The 21-year-old college student from Danville recently competed in the World Universities Debating Championships in Botswana, Africa.
It's the largest debate tournament in the world, featuring approximately 320 teams from 40 countries, including 65 teams from the United States.
Hanson, a senior at Grove City College in Pennsylvania, and partner Alex Pepper of Virginia finished 86th, considered a significant achievement, according to associate professor Steven Jones, the group's adviser.
"It was a great experience," said Hanson, who graduated from Calvary Christian School in Derry.
While finishing in the top 150 is excellent, coming in where they did was especially gratifying, he said.
"It's something pretty difficult to do," Hanson said.
Although any college debating team can enter the competition, they have to be highly skilled to make it past the first of nine preliminary rounds held over three days, Jones said. The top 32 teams then advance to a championship bracket. Another team from Grove City finished 132nd. The winning team was from Monash University of Australia.
Jones, who has advised the team for two decades, said Hanson is among the cream of the crop in the debating world.
"He is among the two or three brightest students I've ever encountered," he said. "He knows a lot about everything, but has a great degree of theoretical knowledge."
Debaters must be able to tackle any topic thrown their way and present clear, persuasive arguments. The topics at the championship included everything from whether Zimbabwe should be invaded to whether central banks should set limits on government spending, Hanson said.
"There is no good way to prepare," he said. "It's difficult to anticipate what can be asked at the world championship."
While his usual debate partner was a high school national champion, Hanson didn't become interested in debating until college. He has some ideas about why he became so successful.

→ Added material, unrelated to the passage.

First-principles data

DFT (PBEsol) gives a niobium substitutional on uranium in UB2 (P6/mmm) (1 in 12) an energy of substitution of 0.24 eV. SG4 predicts that an antimony substitutional on tin (site 3 of 4) in SnGeTe2 (Cm) (1 in 12) (remark: doubtful: it includes the strain energy of another functional's geometry) has an energy of substitution of 0.87 eV. rev-vdW-DF2 predicts that a germanium substitutional on arsenic in Sr2Ni2As2N (C2/m) (1 in 8) (remark: doubtful: it includes the strain energy of another functional's geometry) has an energy of substitution of 0.50 eV. r2SCAN meta-GGA predicts that a copper substitutional on aluminum (next to 8 Al and 4 Mn) in Mn5Al8 (R3m) (1 in 16) (remark: doubtful: the cells may be in different spin or electronic states, so their differences needn't come from the stated change) has an energy of substitution of -0.39 eV. DFT (PBEsol) gives an iron substitutional on vanadium in ZrVN2 (I41/amd) (1 in 8) (remark: not the ground state) an energy of substitution of 1.93 eV. vdW-DF2 gives Ge substituting for In (site 2 of 2) in Ca9In3O2 (P-3m1) (1 in 6) (remark: doubtful: it includes the strain energy of another functional's geometry) an energy of substitution of -0.64 eV. SevenNet-0 (machine-learned potential) gives a cobalt substitutional on iron (site 3 of 3) in W2Fe3Al2 (R3m) (1 in 12) an energy of substitution of -0.16 eV. DFT (PBEsol) predicts that a chlorine substitutional on oxygen (next to 2 Ir and 1 W) in IrWO5 (Amm2) (1 in 20) has an energy of substitution of 2.26 eV. r2SCAN meta-GGA predicts that Ge substituting for Al in RuFeAl2 (Fm-3m) (1 in 16) (remark: doubtful: the cells may differ in a second way, such as a distortion that only some of them made, so their differences needn't come from the stated change) has an energy of substitution of -0.82 eV. r2SCAN meta-GGA gives Fe substituting for Cr in V3Cr (P4/mmm) (1 in 8) an energy of substitution of -0.50 eV. TM predicts that a silicon substitutional on carbon in Sc2C (P-3m1) (1 in 9) (remark: doubtful: it includes the strain energy of another functional's geometry) has an energy of substitution of 1.64 eV. HSE06 hybrid DFT predicts that an aluminum substitutional on indium (next to 4 Po) in AgIn2Po3At (P1) (1 in 8) (remark: doubtful: it includes the strain energy of another functional's geometry) has an energy of substitution of -0.17 eV. DFT (PBEsol) predicts that a gallium substitutional on zinc in Cu2ZnO4 (I41/amd) (1 in 4) (remark: not the ground state) has an energy of substitution of -1.72 eV. optB88-vdW predicts that a selenium substitutional on antimony (next to 3 Ca, 1 Hf and 2 Zr) in Ca2HfZrSb4 (P2/m) (1 in 16) (remark: doubtful: it includes the strain energy of another functional's geometry) has an energy of substitution of -1.45 eV. HSE06 hybrid DFT predicts that a cobalt substitutional on zinc in Ti2ZnN (P63/mmc) (1 in 8) (remark: doubtful) has an energy of substitution of 0.63 eV. DFT (PBEsol) gives a copper substitutional on rhodium (next to 2 Al and 10 Rh) in Rh7Al (Fm-3m) (1 in 28) (remark: doubtful) an energy of substitution of 0.39 eV. r2SCAN meta-GGA gives a palladium substitutional on nickel in Sc5Ni2Sn (Fmmm) (1 in 8) an energy of substitution of -0.88 eV. r2SCAN meta-GGA predicts that a lanthanum substitutional on barium in BaSbAs (P21/m) (1 in 8) has an energy of substitution of -0.40 eV. DFT (PBEsol) gives Ta substituting for Fe (next to 4 Fe and 4 Si) in Fe3Si (Fm-3m) (1 in 24) an energy of substitution of 0.94 eV. HSE06 hybrid DFT predicts that a lead substitutional on zinc in Cu2ZnSiSe4 (Pmn21) (1 in 4) has an energy of substitution of 1.22 eV. HSE06 hybrid DFT gives a boron substitutional on carbon in Ti3ZnCN (P-3m1) (1 in 8) an energy of substitution of 1.46 eV. DFT (PBEsol) gives a tin substitutional on aluminum in Cr3Al (Pm-3n) (1 in 8) an energy of substitution of 1.23 eV. r2SCAN meta-GGA predicts that a cobalt substitutional on nickel in MgNiSn2 (Cmmm) (1 in 9) has an energy of substitution of 0.60 eV. DFT (PBEsol) gives a nickel substitutional on platinum in ScHfPt (Pnma) (1 in 8) an energy of substitution of 1.66 eV. r2SCAN meta-GGA gives a scandium substitutional on zirconium in ZrNbW4 (F-43m) (1 in 4) an energy of substitution of 0.17 eV. r2SCAN meta-GGA gives Ge substituting for Pb (next to 6 S) in MgPb3S2Se2 (R3m) (1 in 12) an energy of substitution of 1.14 eV. MACE-MPA-0 (machine-learned potential) predicts that a lead substitutional on silver in AgHg2AlS4 (I-42m) (1 in 5) has an energy of substitution of 0.22 eV. r2SCAN meta-GGA predicts that an aluminum substitutional on germanium in LaAu3Ge (P1) (1 in 7) (remark: doubtful: it includes the strain energy of another functional's geometry) has an energy of substitution of -0.38 eV. MACE-MPA-0+D3(BJ) (machine-learned potential) gives an oxygen substitutional on nitrogen (site 2 of 2) in Ga7N2P2As3 (P1) (1 in 4) an energy of substitution of -2.57 eV. r2SCAN meta-GGA gives Si substituting for Ge (9-fold site) in Ta4Pt5Ge5 (P1) (1 in 10) an energy of substitution of -0.22 eV. DFT (PBEsol) predicts that a zinc substitutional on thallium in PbTl2OsO6 (R-3) (1 in 6) (remark: doubtful) has an energy of substitution of -0.54 eV. DFT (PBEsol) gives Lu substituting for W (12-fold site) in W (Pm-3n) (1 in 32) (remark: doubtful) an energy of substitution of 2.50 eV.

"Having a lot of siblings helps," said the youngest of five. "There is a lot of argumentation on that front."
Participating in a top-notch college debate program and having a supportive family also helps, he said.
Doug Hanson, his father, said the family is proud of what his son has accomplished.
"To go to that level is amazing," he said. "He is like a walking encyclopedia. We're looking forward to what the future has for him."
When he graduates from Grove City this spring, Hanson intends to attend graduate school, working toward his goal of becoming a policy analyst. He has applied to nine schools, and is waiting to hear where he will be accepted.
He only gets a chance to come home during school breaks. He spent last summer working for the federal government in Washington. But his career path will lead him far away from the Granite State.
"There isn't very much international policy analysis in Southern New Hampshire," he said.